The report – Climate Costs for Asia Pacific Ports – evaluates the climate risk of 53 of the Asia Pacific region’s largest ports and estimates costs for adaptation. It also outlines recommendations to investors, port authorities and governments for how to manage risk in the future.
“Safeguarding ports is critical since nearly 60% of global GDP is reliant on trade,” said report author, ARE’s managing director Benjamin McCarron.
“Ports are at the front-line in terms of impacts from climate change,” he added. “The costs of adapting this essential infrastructure are already onerous, but the key lesson for stakeholders, from port owners to investors, is that planning climate resilience from the outset is key to avoiding greater expense in years to come.”
The analysis lays out scenarios based on differing sets of climate and engineering assumptions, extrapolating low and high cost cases for adaption.
Covering ports across Japan, China and Hong Kong, Taiwan, Singapore, Australia, India, South Korea and Malaysia, the sets of assumptions produce a low case cost of around $30.9bn and a high case cost of around $49.4bn.
Japan’s Kitakyushu faces the highest costs at $4.9bn, while five of the region’s 10 largest ports by capacity face adaptation bills of over $1bn.
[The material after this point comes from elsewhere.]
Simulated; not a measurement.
{"material": "I4₁/amd In₂S₃(001) on P-4m2 InGaP₂(001) [zincblende (100)]", "family": "junctions of semiconductors and insulators", "design": {"substrate": "InGaP2", "film": "In2S3", "fit": 1}, "method": "One abrupt interface between two stoichiometric slabs in vacuum, at 0 K, with the film strained to the substrate. Indices are on the axes of each space group's standard setting. Each crystal was relaxed beforehand in r²SCAN+rVV10 in VASP. The learned potential PET-MAD ranked its faces and endings, and with D3 chose the arrangement, and but for magnetic metals and some other magnets set the film's thinning and inner displacements and each slab's far face, which DFT holds as they are. r²SCAN+rVV10 in our DFT code (PAW, 480 eV, dipole correction) relaxed up to 6 Å on each side of the interface, and the same atoms of each slab alone, for up to three pairs of endings. The values are those of the pair with the highest work of separation less the cost of its two cuts, which is the potential's less what the bare slabs gain in DFT. Band edges are those of the unstrained bulk crystals in HSE06, plus any spin–orbit shift from r²SCAN in VASP, lined up by the atoms' potentials in each slab's middle, and followed to the interface along any field there.", "check_against_measurements": {"summary": "The valence offsets were compared with published measurements on 103 pairs, whatever face was measured, and the conduction offsets on 40, many of them derived from measured gaps. They were 0.91 and 0.93 eV off (root mean square). Half of the valence offsets were within 0.38 eV, but 19 missed by over 1 eV, and the worst by 3.9 eV. Sorted afterwards, those with a face that is said to be made neutral by a partly filled plane, or with a warning of a field, did no better than predicting no change, and those with a gap of over 6 eV were about 1.2 eV off. The work and the dipole are unchecked. About a fifth of the library was added after this comparison: most of its magnets, ordered alloys and semimetals, every crystal of over 24 atoms, and those with Pr, Nd or a noble gas.", "properties": {"valence offset": {"bar": "missed, with a mean error in a change of 0.92 eV, against a bar of 0.35 and 1.76 for predicting no change", "least_change_taken_as_resolved": "0.95 eV"}, "conduction offset": {"bar": "missed, with a mean error in a change of 0.70 eV, against a bar of 0.35 and 1.42 for predicting no change", "least_change_taken_as_resolved": "0.95 eV"}}}, "warnings": ["Under this face, InGaP₂'s ordered cell has planes with unlike shares of In and Ga, where a random alloy's are alike. So its bare levels and the values belong to this ordering and ending, and needn't be the alloy's.", "InGaP₂ is a small ordered cell, which stands for a crystal whose mixed atoms are usually disordered. Its gap and band edges may differ from a random one's by a few tenths of an eV.", "Only those faces of In₂S₃ that have small cells were tried, so it may have one of lower energy.", "Nothing tests how far the two crystals would react in time, or whether this interface could be grown. Other faces, endings or oxygen contents can give very different values."], "caution": "Some of these results are doubtful; see the notes after them.", "substrate": {"formula": "InGaP2", "space_group": "P-4m2", "lattice_lengths_A": [3.985, 3.985, 5.709], "face": "(001)", "cells_in_the_ending": 2, "outer_planes_before_relaxing": "In, P₂ at 1.5 Å, Ga₂ at 2.9 Å", "on_the_relaxed_bare_face": "each element's outermost atom lies at a depth of 0.0 Å for In, 0.4 Å for P and 1.8 Å for Ga", "hse06_gap_eV": 1.78, "r2scan_rvv10_gap_without_spin_orbit_coupling_eV": 1.39, "spin_orbit_coupling_included": true, "bare_ionisation_energy_eV": 4.9, "bare_electron_affinity_eV": 3.11}, "film": {"formula": "In2S3", "space_group": "I4_1/amd", "lattice_lengths_A": [7.643, 7.643, 32.488], "face": "(001)", "cells_in_the_ending": 1, "outer_planes_before_relaxing": "In₂S₄, In at 1.3 Å, In₂S₄ at 2.8 Å", "on_the_relaxed_bare_face": "each element's outermost atom lies at a depth of 0.0 Å for S and 0.4 Å for In", "note": "The lattice lengths are the unstrained crystal's, and the bare levels the strained film's.", "hse06_gap_eV": 1.93, "r2scan_rvv10_gap_without_spin_orbit_coupling_eV": 1.45, "spin_orbit_coupling_included": true, "bare_ionisation_energy_eV": 6.67, "bare_electron_affinity_eV": 4.74}, "fit": "1 cell of In₂S₃(001) on 4 of InGaP₂(001), with [100] along [010], in 63.5 Å² and 124 atoms; the film is strained by +4.3% and +4.3% in the plane and −5.2% along its normal", "values": {"valence_offset_eV": -0.27, "conduction_offset_eV": -0.12, "work_of_separation_J_per_m2": 1.53, "shortest_distance_across_A": 2.45, "interface_dipole_eV": 1.51, "alignment": "between types I and II, as the two conduction edges are nearly level"}, "standard_errors": {"work_of_separation_J_per_m2": 0.08, "valence_offset_eV": 0.01, "conduction_offset_eV": 0.01, "interface_dipole_eV": 0.22, "shortest_distance_across_A": 0.08}, "definitions": {"valence_offset_eV": "The film's valence edge less the substrate's.", "conduction_offset_eV": "The film's conduction edge less the substrate's.", "work_of_separation_J_per_m2": "The energy to part the interface into two relaxed slabs, with the film still strained.", "shortest_distance_across_A": "The shortest distance between an atom of the substrate and one of the film.", "interface_dipole_eV": "How far joining raises the film's levels against the substrate's, from where a common vacuum level puts them.", "standard_errors": "Rough allowances for tied endings, a field in a slab, charge in r²SCAN's bands or a semimetal's gap on the k-mesh. They aren't statistical, and leave out the method's own error."}, "search": ["the learned potential PET-MAD, with D3's dispersion, relaxed 32 placings of 2 pairs of endings, and has a work of separation of 1.50 J/m² for this one", "InGaP₂(001) is made neutral by a partly filled outer plane, and ends, before relaxing and in 2 cells of its face, in In, P₂ at 1.5 Å, Ga₂ at 2.9 Å", "In₂S₃ ends, before relaxing and in one cell of its face, in In₂S₄, In at 1.3 Å, In₂S₄ at 2.8 Å", "InGaP₂'s indices are on its ordered cell's axes, and its (001) is the (100) face of its parent zincblende"], "other_endings": ["in the same DFT with InGaP₂ ending in Ga, P₂ at 1.3 Å, In₂ at 2.9 Å, which ranks 0.09 J/m² behind: valence offset −0.28 eV, conduction offset −0.13 eV, dipole +1.06 eV and work of separation 1.36 J/m², with a bare ionisation energy of 5.33 eV for InGaP₂ and S–Ga nearest across (its joined cell's furthest atom, of In, moved 2.36 Å; less sure, for a rearranged joined cell and the start of a reaction or of mixing)", "another pair of endings ties with the first, in this ranking or in the potential's alone, so its values could have come first"], "bonding": "shortest distance across 2.45 Å (S–In, the film's atom first); contacts within 1.17 times their covalent radii and 0.7 Å of both atoms' shortest: S–In 6.3 per nm² at 2.45–2.50 Å, In–P 6.3 per nm² at 2.51–2.54 Å", "structure": {"cell_A": [[0.0, 7.969, 0.0], [-7.969, 0.0, 0.0], [0.0, 0.0, 57.6]], "symbols": "In P P Ga Ga P P In In P P Ga Ga P P In In P P Ga Ga P P In In P P Ga Ga P P In In P P Ga Ga P P In In P P Ga Ga P P In In P P Ga Ga P P In In P P Ga Ga P P In S S In In S S In S S In In S S In S S In In S S S S In In S S In S S In In S S In S S In In S S S S In In S S In S S In In S S In S S In In S S", "substrate_atoms": 64, "positions_from_the_learned_potential_A": [[-0.01, 0.01, 6.91], [-0.0, 5.62, 7.24], [-0.0, 2.36, 7.24], [-2.0, 5.98, 8.64], [-2.0, 1.99, 8.63], [-5.96, 3.98, 9.97], [-2.01, 3.98, 9.97], [0.0, 0.0, 11.51], [0.0, 3.98, 11.51], [0.0, 5.98, 13.06], [0.0, 1.99, 13.06], [-1.99, 5.98, 14.37], [-1.99, 1.99, 14.37], [-5.98, 3.98, 15.68], [-1.99, 3.98, 15.68], [0.0, 0.0, 17.22], [0.0, 3.98, 17.22], [0.0, 5.98, 18.77], [0.0, 1.99, 18.77], [-1.99, 5.98, 20.08], [-1.99, 1.99, 20.08], [-5.98, 3.98, 21.38], [-1.99, 3.98, 21.38], [0.0, 0.0, 22.93], [0.0, 3.98, 22.93], [-0.01, 5.98, 24.48], [-7.96, 1.99, 24.48], [-2.01, 5.98, 25.78], [-1.99, 1.99, 25.78], [-6.0, 3.98, 27.07], [-2.04, 3.98, 27.08], [-0.05, 4.0, 28.59], [-3.99, 3.99, 6.91], [-3.99, 1.64, 7.24], [-3.99, 6.35, 7.24], [-5.98, 1.99, 8.64], [-5.98, 5.98, 8.63], [-1.98, 0.0, 9.97], [-5.99, 0.0, 9.97], [-3.98, 3.98, 11.51], [-3.98, 0.0, 11.51], [-3.98, 1.99, 13.06], [-3.98, 5.98, 13.06], [-5.98, 1.99, 14.37], [-5.98, 5.98, 14.37], [-1.99, 0.0, 15.68], [-5.98, 0.0, 15.68], [-3.98, 3.98, 17.22], [-3.98, 0.0, 17.22], [-3.98, 1.99, 18.77], [-3.98, 5.98, 18.77], [-5.98, 1.99, 20.08], [-5.98, 5.98, 20.08], [-1.99, 0.0, 21.38], [-5.98, 0.0, 21.38], [-3.98, 3.98, 22.93], [-3.98, 0.0, 22.93], [-3.97, 1.99, 24.47], [-4.0, 5.98, 24.48], [-5.96, 1.99, 25.77], [-5.99, 5.98, 25.78], [-2.04, 0.0, 27.08], [-6.0, 0.01, 27.07], [-4.04, 7.94, 28.63], [-7.68, 5.98, 50.69], [-4.23, 5.98, 50.69], [-5.96, 7.96, 50.23], [-5.96, 4.0, 50.24], [-4.23, 1.99, 50.45], [-7.69, 1.99, 50.45], [-1.97, 5.98, 49.51], [-5.96, 0.17, 47.74], [-5.96, 3.82, 47.74], [-3.89, 1.99, 47.97], [-0.06, 1.99, 47.97], [-1.97, 3.9, 48.03], [-1.98, 0.09, 48.03], [-5.96, 5.98, 46.55], [-3.81, 1.99, 45.46], [-0.13, 1.99, 45.46], [-1.97, 3.82, 45.4], [-1.97, 0.17, 45.4], [-0.19, 5.98, 45.34], [-3.76, 5.98, 45.34], [-1.97, 4.19, 42.85], [-1.97, 7.76, 42.85], [-7.78, 5.98, 42.8], [-4.13, 5.98, 42.8], [-5.96, 7.81, 42.74], [-5.96, 4.14, 42.74], [-1.97, 1.99, 41.64], [-7.85, 5.98, 40.21], [-4.07, 5.98, 40.21], [-5.96, 0.0, 40.25], [-5.96, 3.99, 40.25], [-4.07, 1.99, 40.29], [-7.85, 1.99, 40.29], [-1.97, 5.98, 38.85], [-5.96, 0.16, 37.76], [-5.96, 3.83, 37.76], [-4.13, 1.99, 37.7], [-7.78, 1.99, 37.7], [-1.97, 3.78, 37.64], [-1.97, 0.21, 37.64], [-3.76, 1.99, 35.15], [-0.19, 1.99, 35.15], [-1.97, 4.15, 35.1], [-1.97, 7.8, 35.1], [-0.14, 5.98, 35.04], [-3.81, 5.98, 35.04], [-5.96, 1.99, 33.86], [-1.98, 4.19, 32.5], [-1.97, 7.77, 32.5], [-7.81, 5.97, 32.59], [-4.24, 5.98, 32.6], [-5.98, 7.88, 32.39], [-5.98, 4.07, 32.39], [-1.97, 1.99, 31.45], [-7.57, 5.98, 29.98], [-3.59, 5.98, 30.04], [-0.05, 7.95, 28.6], [-4.04, 4.01, 28.63], [-4.09, 1.99, 30.1], [-7.85, 1.99, 30.07]], "relaxed_positions_A": [[-0.01, 0.01, 6.91], [-0.0, 5.62, 7.24], [-0.0, 2.36, 7.24], [-2.0, 5.98, 8.64], [-2.0, 1.99, 8.63], [-5.96, 3.98, 9.97], [-2.01, 3.98, 9.97], [0.0, 0.0, 11.51], [0.0, 3.98, 11.51], [0.0, 5.98, 13.06], [0.0, 1.99, 13.06], [-1.99, 5.98, 14.37], [-1.99, 1.99, 14.37], [-5.98, 3.98, 15.68], [-1.99, 3.98, 15.68], [0.0, 0.0, 17.22], [0.0, 3.98, 17.22], [0.0, 5.98, 18.77], [0.0, 1.99, 18.77], [-1.99, 5.98, 20.08], [-1.99, 1.99, 20.08], [-5.98, 3.98, 21.38], [-1.99, 3.98, 21.38], [0.0, 0.0, 22.93], [0.0, 3.98, 22.93], [-0.01, 5.98, 24.49], [-7.96, 1.99, 24.48], [-2.01, 5.98, 25.79], [-1.99, 1.99, 25.79], [-6.01, 3.97, 27.09], [-2.04, 3.98, 27.09], [-0.05, 4.0, 28.62], [-3.99, 3.99, 6.91], [-3.99, 1.64, 7.24], [-3.99, 6.35, 7.24], [-5.98, 1.99, 8.64], [-5.98, 5.98, 8.63], [-1.98, 0.0, 9.97], [-5.99, 0.0, 9.97], [-3.98, 3.98, 11.51], [-3.98, 0.0, 11.51], [-3.98, 1.99, 13.06], [-3.98, 5.98, 13.06], [-5.98, 1.99, 14.37], [-5.98, 5.98, 14.37], [-1.99, 0.0, 15.68], [-5.98, 0.0, 15.68], [-3.98, 3.98, 17.22], [-3.98, 0.0, 17.22], [-3.98, 1.99, 18.77], [-3.98, 5.98, 18.77], [-5.98, 1.99, 20.08], [-5.98, 5.98, 20.08], [-1.99, 0.0, 21.38], [-5.98, 0.0, 21.38], [-3.98, 3.98, 22.93], [-3.98, 0.0, 22.93], [-3.97, 1.99, 24.47], [-4.0, 5.98, 24.48], [-5.96, 1.99, 25.78], [-5.99, 5.98, 25.79], [-2.04, 0.0, 27.09], [-6.01, 0.01, 27.09], [-4.04, 7.94, 28.66], [-7.67, 5.98, 50.73], [-4.23, 5.98, 50.73], [-5.95, 7.96, 50.27], [-5.95, 4.0, 50.27], [-4.23, 1.99, 50.49], [-7.68, 1.99, 50.49], [-1.97, 5.98, 49.55], [-5.95, 0.17, 47.78], [-5.95, 3.82, 47.78], [-3.88, 1.99, 48.01], [-0.05, 1.99, 48.01], [-1.97, 3.9, 48.07], [-1.97, 0.09, 48.07], [-5.95, 5.98, 46.59], [-3.8, 1.99, 45.5], [-0.13, 1.99, 45.5], [-1.96, 3.82, 45.44], [-1.97, 0.17, 45.43], [-0.18, 5.98, 45.38], [-3.75, 5.98, 45.38], [-1.97, 4.19, 42.89], [-1.97, 7.76, 42.89], [-7.78, 5.98, 42.83], [-4.13, 5.98, 42.83], [-5.95, 7.81, 42.77], [-5.95, 4.14, 42.77], [-1.97, 1.99, 41.68], [-7.84, 5.98, 40.25], [-4.06, 5.98, 40.25], [-5.95, 0.0, 40.28], [-5.95, 3.99, 40.28], [-4.06, 1.99, 40.32], [-7.84, 1.99, 40.32], [-1.97, 5.98, 38.89], [-5.95, 0.16, 37.8], [-5.95, 3.83, 37.8], [-4.13, 1.99, 37.73], [-7.77, 1.99, 37.74], [-1.97, 3.78, 37.68], [-1.97, 0.21, 37.68], [-3.75, 1.99, 35.19], [-0.18, 1.99, 35.19], [-1.97, 4.15, 35.13], [-1.97, 7.8, 35.13], [-0.13, 5.98, 35.07], [-3.8, 5.98, 35.07], [-5.95, 1.99, 33.89], [-1.97, 4.19, 32.53], [-1.97, 7.77, 32.53], [-7.8, 5.98, 32.62], [-4.22, 5.98, 32.63], [-5.97, 7.88, 32.42], [-5.97, 4.07, 32.42], [-1.97, 1.99, 31.46], [-7.57, 5.98, 30.0], [-3.58, 5.98, 30.06], [-0.05, 7.95, 28.62], [-4.04, 4.01, 28.66], [-4.11, 1.99, 30.12], [-7.84, 1.99, 30.09]], "largest_force_eV_per_A": 0.024}, "notes_on_the_results": {"known_limit": "Our DFT code often warns that a k-mesh, which is shifted off Γ, lacks the crystal's symmetry. For 107 bulk crystals with that warning, the HSE06 gaps were within 0.1 eV of VASP's. Its effect on the slabs is untested. ", "warnings": ["InGaP₂'s bare levels, and so the dipole, are those of its partly filled plane, and may be far from a real surface's. So may the line-up, where the crystals hardly bond.", "The joined cell has rearranged, moving an atom of In in In₂S₃ by 2.5 Å, and another search could end elsewhere.", "The crystals have begun to react or mix, and the values include that. These atoms have lost at least half of their shortest bonds to their own crystal, and are bonded to the other: 2 In of In₂S₃ (from S to P)."]}, "run_times": ["structure search with the learned potential PET-MAD and D3 (124 atoms): 364 s on 16 vCPUs (AMD EPYC).", "r²SCAN+rVV10 potentials and edges of a bulk crystal in our DFT code, 2 runs (4 to 40 atoms): 5 to 16 s each on 16 vCPUs (AMD EPYC).", "HSE06 band edges of a bulk crystal in our DFT code (4 atoms): 8 s on 16 vCPUs (AMD EPYC).", "HSE06 band edges of a bulk crystal in our DFT code (40 atoms): 16 s on 60 vCPUs (AMD EPYC).", "r²SCAN+rVV10 relaxation of a slab in our DFT code, 5 runs (60 to 124 atoms): 41 to 267 s each on 16 vCPUs (AMD EPYC, Intel Xeon).", "r²SCAN+rVV10 single point of a slab in our DFT code, 5 runs (60 to 124 atoms): 53 to 286 s each on 16 vCPUs (AMD EPYC, Intel Xeon)."]}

The report focuses on financial backers for new infrastructure, such as One Belt, One Road related projects, calling on them to ensure projects have built climate projections into asset development and long-term capital plans to avoid facing unnecessarily high costs in the future.
“This report is designed to start conversations amongst those who use and finance seaports in Asia by asking the multi-billion-dollar question: ‘Are you ready for climate change?’” said Wai-Shin Chan, global head of HSBCs Climate Change Centre of Excellence.
“The response across the region today is extremely varied and the implications for those who lag behind are severe.”